-------- EXCERPT

Chapter 34: Q41P (page 1040)

A lens is made of glass having an index of refraction of 1.5. One side of the lens is flat, and the other is convex with a radius of curvature of 20 cm(a) Find the focal length of the lens. (b) If an object is placed 40 cmin front of the lens, where is the image?

Short Answer

Expert verified

The focal length of the lens is +40cm.
If an object is placed 40 cm in front of the lens, then the image will be at $\infty$ .

Step by step solution

Listing the given quantities

$n = 1.5 r_{1} = \infty r_{2} = - 20 cm p = 40 cm$

Understanding the concepts of lens maker equation

Using lens maker’s equation, we can find the focal length for the given lens. We can find the image distance by using the equation for the thin lens.

Formula:

$\frac{1}{f} = (n - 1) (\frac{1}{r_{1}} - \frac{1}{r_{2}}) \frac{1}{f} = \frac{1}{i} + \frac{1}{p}$

Calculations of the focal length of the lens

(a) The lens maker’s equation is given by

$\frac{1}{f} = (n - 1) (\frac{1}{r_{1}} - \frac{1}{r_{2}}) \frac{1}{f} = (1.5 - 1) (\frac{1}{\infty} - \frac{1}{- 20}) \frac{1}{f} = 0.5 \times 0.05 f = \frac{1}{0.025}$

$= + 40 cm$

Calculations of the image distance

(b)

----------------

§ **DESCRIPTION OF THE TASK**:
List every quantity, together with its value, that the lens exercise gives under "Listing the given quantities".

-------- THE DATA

Calculated properties

HSE06 run on ScZn2Sb (space group I4/mmm), on the lattice of ScAu2Sb finished: DOS near E_F (about ±0.2 eV) = 0.559 states/eV per atom, average Fermi velocity = 6.928 10⁵ m/s
HSE06 run on Mn3Rh (space group Pm-3m) finished: DOS near E_F (about ±0.2 eV) = 0.655 states/eV per atom, average Fermi velocity = 5.736 10⁵ m/s
HSE12s run on 3R-NbSe2, -0.5% biaxial strain in the (0001) plane finished: DOS near E_F (about ±0.2 eV) = 0.755 states/eV per atom, average Fermi velocity = 2.820 10⁵ m/s
r²SCAN run on HfTi2Ag3 (space group No. 123), on the lattice of HfTi2Zn3 finished: DOS near E_F (about ±0.2 eV) = 0.600 states/eV per atom, DOS spin polarization near E_F = 0.03 %, maximum atom-resolved spin moment = 0.864 μ_B
r2SCAN+rVV10+SOC run on PbGe7 (space group No. 121) finished: DOS near E_F (about ±0.2 eV) = 0.023 states/eV per atom
revTPSS run on CsCo2P2 (space group No. 139), +1.6% uniaxial strain along [001] finished: DOS near E_F (about ±0.2 eV) = 0.455 states/eV per atom
PBEsol run on Ta3Cu2Al3 (space group No. 156) finished: DOS near E_F (about ±0.2 eV) = 0.420 states/eV per atom, shear modulus (VRH average) = 55.47 GPa, Young's modulus (Voigt–Reuss–Hill average) = 146.3 GPa, C11 = 221.6 GPa, C12 = 130.6 GPa, C13 = 58.11 GPa
LDA run on WPt2 (space group No. 139) finished: DOS near E_F (about ±0.2 eV) = 0.532 states/eV per atom, average Fermi velocity = 2.497 10⁵ m/s
HSE06 run on Ca2PdCuN2 (space group No. 47) finished: DOS near E_F (about ±0.2 eV) = 0.188 states/eV per atom
HSE06 run on MgZr3Ir2NiAl2 (space group Amm2) (remark: doubtful: it relaxed to a cell whose proportions differ from the given one's by over 8%) finished: DOS near E_F (about ±0.2 eV) = 0.444 states/eV per atom
HSE06+D3(BJ) run on MoSnS2Se2 (space group P-6m2) finished: DOS near E_F (about ±0.2 eV) = 0.183 states/eV per atom
PBEsol run on Ru2Pt3 (space group No. 166), +1.6% biaxial strain in the (0001) plane finished: DOS near E_F (about ±0.2 eV) = 1.119 states/eV per atom, energy relative to the unstrained structure = 13.79 meV atom⁻¹, mean in-plane normal stress in the tension-positive convention = 9.085 GPa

----------------

§ **ANSWER TO THE PROBLEM**:
- $n = 1.5$
- $r_{1} = \infty$
- $r_{2} = - 20 cm$
- $p = 40 cm$